Roxborough resident: Young people don't want to work

The I Love Tobago sign at the Scarborough Esplanade. File photo by Ayanna Kinsale
The I Love Tobago sign at the Scarborough Esplanade. File photo by Ayanna Kinsale

A ROXBOROUGH resident has slammed what he considers the lack of productivity within some sectors of Tobago, especially the Division of Infrastructure, Quarries and Urban Development.

Innocent Clarke, a retired works supervisor, claims there are no checks and balances at the division to gauge the performance of employees. He added the island cannot continue along this path.

Clarke spoke during the question-and-answer segment of a forum titled Community Echoes at the Scarborough Library on August 28.

At the forum, economist Dr Vanus James presented the proposals for constitution reform compiled during his meetings with community leaders and other stakeholders in a dozen communities across the island over the past eight months.

The National Advisory Committee on Constitution Reform, headed by former speaker Barendra Sinanan, submitted its report to the Prime Minister on August 2. The proposals contained in the report are expected to be discussed at a national public consultation later this year.
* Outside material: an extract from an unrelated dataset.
Calculated properties

rev-vdW-DF2 predicts that Ba8Bi3C6H6Te3I4F15 (P3, trigonal) has an E_f of -2.16 eV per atom.
DFT (r2SCAN) gives MgO6Sn2Sr (R3, rhombohedral) an E_f of -2.34 eV per atom.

Clarke claimed during his tenure as a lower-level supervisor, “The children don’t want to work. They want to go to work for one hour, half an hour.”
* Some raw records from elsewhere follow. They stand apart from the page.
FeCo4Pt [P6/mmm, #191], (10-10)-oriented surface, 13.8 Å film | BEEF-vdW | workfunction 4.56 eV
La2PTe [R3m, #160], (11-20)-oriented surface, 4.2 Å film | BEEF-vdW | workfunction 3.40 eV
Y2PtAg [P4/mmm], (110) surface, 5.0 Å film | WC | workfunction 2.53 eV
Au3Sn4 [C2/m, #12], (100)-oriented surface, 3.8 Å film | HSEsol | workfunction 4.63 eV
Ru5Pt2 [Immm], (010) surface, 3.8 Å film | HSE06 | workfunction 4.98 eV
Mg5Bi [P-62m, #189], (10-10)-oriented surface, 4.8 Å film | rMS-RPBEl | workfunction 3.48 eV
Co3Si [I4/mcm, #140], (101)-oriented surface, 4.0 Å film | PBEsol | workfunction 4.97 eV
ZrNb2Mo2 [Cmcm], (001) surface, 7.0 Å film | BEEF-vdW | workfunction 4.75 eV
Nb2Al3 [C2/m], (100) surface, 10.4 Å film | r²SCAN | workfunction 4.11 eV
Y3GaSe2 [Immm, #71], (010)-oriented surface, 5.7 Å film | PBEsol | workfunction 3.54 eV
WMn2Si [Fm-3m, #225], (110)-oriented surface, 4.1 Å film | HSE06 (remark: doubtful) | workfunction 4.85 eV
TaSn2S6 [C2/m, #12], two-dimensional (2D) nanosheet, 1 layer | rVV10 | workfunction 5.71 eV
HfAuIn [I4/mmm], (110) surface, 9.5 Å film | SOGGA | workfunction 4.35 eV
CrB-type niobium monoboride, (100)-oriented surface, 9.8 Å film | PBEsol | workfunction 4.04 eV [expt.: NbB (Cmcm): work function 3.58 eV (extrapolated to 0 K from linear high-temperature dependence)]
MgLa2 [Cmcm], (001) surface, 8.6 Å film | PBEsol (remark: doubtful: the cells may differ in a second way, such as a distortion that only some of them made, so their differences needn't come from the stated change) | workfunction 3.19 eV
TaPt2 [Cmcm], (001) surface, 4.7 Å film | HSE06 | workfunction 4.75 eV
Pd2In3, (100) surface slab, about 11 Å thick, with Sn for the outermost In | HSE06 | workfunction 4.58 eV
Sr4RhAg2 [C2/m], (110) surface, 8.8 Å film | PBEsol | workfunction 2.51 eV
CaFeCoC2 [I-4m2], (100) surface, 8.5 Å film | HSE06 | workfunction 4.05 eV
ScTiAg4 [P4/mmm, #123], (101)-oriented surface, 12.8 Å film | HSE12 | workfunction 4.11 eV
Ag4Cu, (001) surface slab, about 9 Å thick ({111} on the underlying cubic axes), with Au for the outermost Ag | HSE06 | workfunction 4.92 eV
Rh2Co [P-3m1, #164], (10-10)-oriented surface, 6.8 Å film | PBEsol | workfunction 4.87 eV
CeNiZn [P-62m, #189], (10-10)-oriented surface, 17.8 Å film | PBEsol | workfunction 2.86 eV
TiCoP [Pnma], (010) surface, 3.5 Å film | r²SCAN | workfunction 4.37 eV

He believes the country has not been getting value for money over the past few decades.

“So who to blame?” he asked. “There is no system in place in works to show what people did for their day’s pay. Nobody to say we use 20 bags of cement for the day. The people going to work for half an hour. We cannot leave this country so.”
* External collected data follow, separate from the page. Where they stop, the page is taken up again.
{"formula": "am-InGaZnO4", "case": "In atom (bonded to 5 O at 2.06 to 2.24 Å), defect-free, melt-quenched sample 5", "xc": "DFT-r2SCAN", "remark": "such values missed their lab check, which had only other elements; a learned potential made the glass", "¹¹⁵In nuclear quadrupole coupling constant (C_Q) [MHz]": 319, "quadrupolar asymmetry parameter η_Q": 0.29}
{"formula": "TiSi2 (titanium disilicide)", "sg": "Fddd", "case": "Si excess of 0.2 at.%, cell axes labeled in order of increasing length", "xc": "r2SCAN + transition-state theory with r2SCAN vibrations", "remark": "this method missed its lab check on diffusion in compounds; leaves out a mechanism that could be faster; a lower path may exist", "activation energy for net-transport (not tracer) diffusion of Si along the a axis at 300 °C [eV]": 1.31, "log₁₀ of the a-axis Si diffusivity for net mass transport (not the tracer diffusivity) in cm²/s at 100 °C": -20.9, "log₁₀ of the a-axis Si diffusivity for net mass transport (not the tracer diffusivity) in cm²/s at 300 °C": -14.8, "log₁₀ of the a-axis Si diffusivity for net mass transport (not the tracer diffusivity) in cm²/s at 400 °C": -13.1, "frequency factor D_0 for net Si transport along a (not the tracer value) [cm²/s]": 0.0005, "a-axis diffusion activation volume of Si for net transport, not tracer diffusion [atomic volumes]": 0.29}
{"formula": "adsorbate-free Cu (111) facet", "case": "surface Cu atom (bonded to 9 Cu, and to 2 C of the adsorbate; 0.1 Å above the adsorbate-free surface's top heavy atom) beside the adsorbed product of the step RuCp2 → Ru(C5H5)* + C5H5*, adsorbed at a surface density of 1.14 × 10¹⁴ per cm²", "xc": "r2SCAN ΔSCF on r2SCAN+rVV10 geometries", "remark": "its lab check passed, but had no case like this; the product may have lower forms", "Cu 2p3/2 binding energy (referenced to the Fermi level, calibrated to one measured line) [eV]": 932.73, "Cu 2p3/2 core-level shift with respect to the substrate line [eV]": -0.07, "Cu 2p3/2 initial-state shift vs. the substrate line [eV]": -0.17, "final-state component of the Cu 2p3/2 CLS (referenced to the substrate line) [eV]": 0.10}
{"formula": "*SiHN(CH3)2 → *N(CH3)2 + *SiH on the Si-terminated (111) facet of CoSi2", "xc": "harmonic transition-state theory on RPBE//rev-vdW-DF2", "decadic logarithm of the forward rate coefficient in s⁻¹ at 200 °C": 10.8, "decadic logarithm of the forward rate coefficient in s⁻¹ at 300 °C": 11.2, "decadic logarithm of the forward rate coefficient in s⁻¹ at 400 °C": 11.5, "log10 of the reverse rate constant in s⁻¹ at 300 °C, per site at unit coverages": 10.7}
{"formula": "quartz (silica)", "sg": "P3221", "case": "C_Si–Ga_Si complex, charge state 0, total spin 1/2, approximate point group C1", "xc": "DFT-HSE06", "spin population summed over all C atoms [electrons]": 0.00, "spin population summed over all Ga atoms [electrons]": 0.00, "spin population summed over all O atoms [electrons]": 1.00, "spin population summed over all Si atoms [electrons]": 0.00}
{"formula": "CH3CNCH/Ir(111)", "xc": "rev-vdW-DF2", "d_min(C–Ir), adsorbate C to surface Ir [Å]": 2.02, "C–H bond distance in the adsorbate [Å]": 1.10, "longest C–N bond in the adsorbed species [Å]": 1.38, "d_C–C of the adsorbed species [Å]": 1.49}
{"formula": "clean (100)-oriented TiN surface", "case": "H2 adsorbed on a full inhibitor layer of 3-hexyne (bound by hexyne → C6H9* + ½ H2; 2.8 per nm²), 1.78 nm² periodic slab, gas held at 10 Pa", "xc": "transition-state theory on rev-vdW-DF2//r2SCAN+rVV10", "remark": "r2SCAN+rVV10 missed its lab check on layers' densities and losses", "common logarithm of the fraction of sites occupied by the intact molecule at equilibrium at 250 °C, disregarding reactions": -9.0}
{"formula": "ferroelectric orthorhombic zirconia", "case": "Cl_i", "xc": "DFT-r2SCAN", "remark": "the guest may have taken a host atom's site; this charge state isn't settled", "Bader charge on Cl for defect charge state q = +2 [e]": -0.66}
{"formula": "COH(ads) → OH(ads) + C(ads) on mixed-terminated (Al/Co) CoAl(110)", "xc": "harmonic transition-state theory on rev-vdW-DF2", "remark": "this method missed its lab check on barriers", "decadic logarithm of the forward rate coefficient in s⁻¹ at 200 °C": 2.7, "decadic logarithm of the forward rate coefficient in s⁻¹ at 300 °C": 4.5, "decadic logarithm of the forward rate coefficient in s⁻¹ at 400 °C": 5.7, "log10 of the reverse rate constant in s⁻¹ at 300 °C, per site at unit coverages": 2.8}
{"formula": "In4AsP3", "sg": "P-43m", "case": "interstitial Ti, an ordered alloy", "xc": "r2SCAN+rVV10", "Bader charge on Ti for defect charge state q = +4 [e]": 1.55, "Bader charge on Ti for defect charge state q = +3 [e]": 1.45, "Bader charge on Ti for defect charge state q = +2 [e]": 1.29, "Bader charge on Ti for defect charge state q = +1 [e]": 1.07}
{"formula": "zinc blende boron nitride", "case": "La_B, electrically neutral, 1x10^20 defects/cc", "xc": "r2SCAN + T-matrix and Boltzmann transport", "remark": "this method missed its lab check", "relative reduction in κ_ph (300 K) [%]": 70, "defect-induced thermal resistivity at room temperature [m K/kW]": 2.9}
{"formula": "diamond cubic Si", "sg": "Fd-3m", "case": "In on Si's site next to interstitial Si, charge 0, spin 1/2, about Cs symmetry, nucleus: Si with 4 Si at 2.35 to 2.40 Å, 2.73 Å from the atom with the most spin", "xc": "DD-PBE0 on HSE06 geometries", "remark": "probably depends on the cell's size; rough, as it's sensitive to the k-mesh; the isotropic part lacks core polarization", "²⁹Si Fermi contact term [MHz]": -4.24, "²⁹Si dipolar hyperfine coupling T (A∥ = a_iso + 2T) [MHz]": 0.45}
{"formula": "4H-silicon carbide", "sg": "P63mc", "case": "F_C, 4H polytype, charge 0, spin 1/2, on the quasi-cubic site of C, about Cs symmetry, nucleus: Si with 4 C at 1.89 to 1.90 Å, 2.65 Å from the atom with the most spin, mean of 2 alike", "xc": "DFT-HSE06", "site spin magnetisation (Voronoi-cell integration) [electrons]": 0.065, "s-orbital spin population in the atom's PAW sphere [electrons]": 0.002, "p contribution to the site's PAW-sphere spin magnetisation [electrons]": 0.003, "N_d↑ − N_d↓ in the atom's PAW sphere [electrons]": 0.017}
{"formula": "TaAs", "sg": "I41md", "case": "free-standing 1.72 nm thick (100) film, 10 atomic layers, 300 K, current along [001]", "xc": "PBEsol on rescaled r2SCAN geometries", "remark": "not checked against measurements", "ballistic conductance per unit width at E − E_F = -0.2 eV [G₀/nm]": 2.71, "ballistic conductance per unit width at E − E_F = -0.1 eV [G₀/nm]": 2.38, "ballistic conductance per unit width at E − E_F = +0.1 eV [G₀/nm]": 2.21, "ballistic conductance per unit width at E − E_F = +0.2 eV [G₀/nm]": 3.70}
{"formula": "rearranged form of bare β-Si3N4(0001), after replacing 2 N by 3 O at 1.3 places per nm²", "case": "reaction 2 N(surface) + 3 H2O(g) → 3 O(surface) + 2 NH3(g), 1.50 nm² surface cell", "xc": "r2SCAN+rVV10", "remark": "not checked against measurements; a rebuilt layer, which a real surface needn't reach; its edge-sharing tetrahedra may be unusually reactive", "integral reaction energy at this coverage, averaged from zero coverage [eV]": -5.26, "average reaction energy from 0.7 per nm² to this coverage [eV]": -5.74}
{"formula": "gaseous Nb(SH)", "case": "name: (sulfanyl)niobium", "xc": "CCSD(T)//ωB97X-D3(BJ)", "remark": "not checked against measurements", "vertical IP [eV]": 7.05, "adiabatic ionization energy (AIE) [eV]": 7.03}
{"formula": "AlN(10-10), with one NH2 on each top Al and one H on each top N", "case": "reaction N-H* + ZnEt2 → N-ZnEt* + C2H6 (first ligand exchange), 0.93 nm² cell", "xc": "rev-vdW-DF2//r2SCAN+rVV10", "remark": "not checked against measurements", "precursor-state adsorption energy before reaction (negative = bound) [eV]": -0.50, "energy change on going from the separated reactants to the separated products [eV]": -1.25, "E_rxn at the most stable site found (separated products vs. separated reactants) [eV]": -1.34, "ΔE_rxn from the separated reactants to the adsorbed products, prior to desorption [eV]": -1.48, "energy of desorption of the gaseous product [eV]": 0.23}
{"formula": "P21/c monoclinic phase of ZrO2 with Lu dopants at 6.25% of cation sites and charge-neutralizing O vacancies at 1.56% of sites", "case": "film constrained in plane to the (001) net of the polar phase, biaxially strained by -2%, own lowest-energy orientation, alloy modeled by one Zr30Lu2O63 SQS", "xc": "r2SCAN+rVV10", "mean Born effective charge on Lu atoms [e]": 3.84, "mean Born effective charge on Zr atoms [e]": 5.28, "mean Born effective charge on O atoms [e]": -2.64}
{"formula": "chlorine-on-oxygen substitutional defect in amorphous indium-gallium-zinc oxide (In:Ga:Zn molar ratio of 1:1:2)", "xc": "DD-PBE0", "remark": "a learned potential made the glass; not checked against measurements; the sites that gave a value needn't be typical", "width (standard deviation) of the distribution over sites of V_O filling energies (from half a molecule of Cl2, charge going from 0 to +1, E_F = E_CBM) [eV]": 0.25}
{"formula": "fluorine-on-oxygen substitutional defect in amorphous indium-gallium-zinc oxide (In:Ga:Zn molar ratio of 1:2:1)", "case": "O site originally coordinated by three Ga at 1.88, 1.93 and 1.98 Å, Fermi level at the CBM, relative to ½F2 and ½O2", "xc": "DD-PBE0", "remark": "a learned potential made the glass; not checked against measurements; one site in one model; includes a lasting rearrangement of the glass", "charged-state formation energy (q = -1) [eV]": 0.81}
{"formula": "free-standing Al2O3(001) (θ parent phase, C2/m, thickness of 6 cation layers)", "case": "hkl for a 11.8 × 2.9 × 5.6 Å cell, 2×1 in-plane cell, +5 H2O per face per 34 Å²", "xc": "r2SCAN+rVV10", "remark": "not checked against measurements", "expansion (+) or contraction (−) of the 1–2 cation layer spacing relative to bulk (numbering starts at the outermost layer, both faces averaged) [%]": 0.3, "expansion (+) or contraction (−) of the 2–3 cation layer spacing relative to bulk (numbering starts at the outermost layer, both faces averaged) [%]": 0.1, "expansion (+) or contraction (−) of the 3–4 cation layer spacing relative to bulk (numbering starts at the outermost layer, both faces averaged) [%]": 0.1}
{"formula": "Si(001)–Si3N4 interface", "case": "N atom (bonded to 3 Si at 1.71 to 1.76 Å; 2.6 Å from the defect's centre; 0.1 Å into the amorphous Si3N4 from the interface) at an N dangling bond (backed by two Si) with O in place of the N (charge 0; 0.6 Å into the amorphous Si3N4 from the interface) in a stack", "xc": "r2SCAN ΔSCF on HSE06 geometries", "remark": "atoms' shifts narrowly missed their lab check; one small model of the interface", "nitrogen 1s binding energy minus its average over the interior of the amorphous Si3N4 lacking the defect [eV]": -0.36}
{"formula": "SiH2F2 adsorbed on Si-terminated TaSi2(10-12)", "xc": "optB88-vdW//rev-vdW-DF2", "remark": "the same calculation in rev-vdW-DF2 missed its lab check", "adsorption energy E_ads (negative = bound) [eV]": -0.67, "formation energy relative to HF(g), SiH4(g) and H2(g) [eV]": -3.26}
{"formula": "bare (0001) face of ruthenium", "case": "benzotriazole adsorbed, 1.01 nm² supercell", "xc": "transition-state theory on rev-vdW-DF2//r2SCAN+rVV10", "remark": "this method missed its lab check on desorption", "Arrhenius parameter E_a of molecular desorption at 250 °C [eV]": 2.76, "log10 of the first-order rate constant for molecular desorption in s⁻¹ at 150 °C": -13.5, "log10 of the first-order rate constant for molecular desorption in s⁻¹ at 250 °C": -7.2, "log10 of the first-order rate constant for molecular desorption in s⁻¹ at 350 °C": -3.0, "log10 of the first-order rate constant for molecular desorption in s⁻¹ at 450 °C": 0.1}
{"formula": "amorphous In-Ga-Zn oxide (In:Ga:Zn = 3:1:2)", "case": "O atom (bonded to 3 In and 1 Zn; 2.59 Å from the defect) at an O vacancy (charge 0; the missing O was bonded to 3 In; nearest metals In at 1.3 Å, In at 1.9 Å, In at 2.6 Å, In at 3.6 Å and Zn at 3.8 Å)", "xc": "HSE06 on r2SCAN geometries", "remark": "such values missed their lab check; a learned potential made the glass", "¹⁷O quadrupolar coupling constant C_Q [MHz]": -2.45}
{"formula": "gas-phase dissociation Ga(SiMe3)Cl2⁻ → GaCl2 + SiMe3⁻", "xc": "ωB97M-V//ωB97X-D3(BJ)", "remark": "not checked against measurements", "0 K dissociation energy [eV]": 3.44}
{"formula": "gas-phase reaction CoCp(CO)(N2) → CoCp(CO) + N2", "xc": "r2SCAN-D4//PBE0-D3(BJ)", "remark": "this method missed its lab check; a ground state's spin is unsure", "bond strength as the dissociation enthalpy at T = 298 K [kJ mol⁻¹]": 78.2}
{"formula": "anatase (titanium dioxide)", "case": "Pt_Ti", "xc": "DFT-r2SCAN", "remark": "the spin is unsure", "on-site magnetic moment of Pt in the +4 charge state, integrated over the PAW sphere [μB]": 0.45, "on-site magnetic moment of Pt in the +3 charge state, integrated over the PAW sphere [μB]": 0.81, "on-site magnetic moment of Pt in the +2 charge state, integrated over the PAW sphere [μB]": 0.66, "on-site magnetic moment of Pt in the +1 charge state, integrated over the PAW sphere [μB]": 0.39}
{"formula": "monoclinic (P21/c) Hf0.5Zr0.5O2 with La on 6.25% of the cation sites and Ta on 6.25% of the cation sites", "case": "clamped to the polar phase's (001) plane at 0% biaxial strain, in its own lowest orientation, one quasi-random Hf14Zr14La2Ta2O64 cell", "xc": "DFT (LDA)", "remark": "not checked against measurements", "calculated energy gap (counting any defect levels) [eV]": 3.50}
{"formula": "gaseous RuHF4", "xc": "ωB97M-V//PBE0-D3(BJ)", "ΔE(BS doublet − quartet) [kJ mol⁻¹]": 50.2}
{"formula": "zinc blende AlN with Nd on 8.33% of the cation sites", "case": "stress-free, one quasi-random Al44Nd4N48 cell", "xc": "HSE06 on r2SCAN+rVV10 geometries", "remark": "this method missed its lab check; 4f levels left out", "calculated energy gap (counting any defect levels) [eV]": 4.05}
{"formula": "the gas-phase dissociative ionization e⁻ + Si(OSiH3) → Si + SiH3O⁺ (rearranged) + 2 e⁻", "xc": "CCSD(T)//ωB97X-D3(BJ)", "remark": "not checked against measurements", "thermochemical onset at 0 K [eV]": 11.38}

Blaming the situation on bad parenting, Clarke said the absence of proper leadership in the home is contributing to the crime situation in Tobago. The island has to date had a record 21 murders for 2024.

“Everybody here knows their children and we failed 40 years ago. I does still hear my father calling me to beat me, and he passed over 25 years now.

“When we have children home and we cannot control them, what are we doing? We blaming the government, blaming the assembly.

"But the problem is we, the parents, we failed miserably.”

Long ago, he said, parents had a handle on their children and gave them tasks to keep occupied.

“At 11 years old, I could have gone to do gardening with my father. Now the parents not carrying the children to garden. As a matter of fact, like the children and them controlling the home.

“All of we know the children we have, who have gun. Right now, it mus be have gunman in here. So we know the people who are committing crime.”

Clarke said all of the discussions taking place in villages about constitutional reform will be useless if people do not correct the system.

“We have to clean up we act. We have to control we children.

"We can’t just start this process by saying that we want to reform. We have to clean up and then reform. If we take a new pot of food and put it in dirty plates, we not doing anything. Nothing at all.”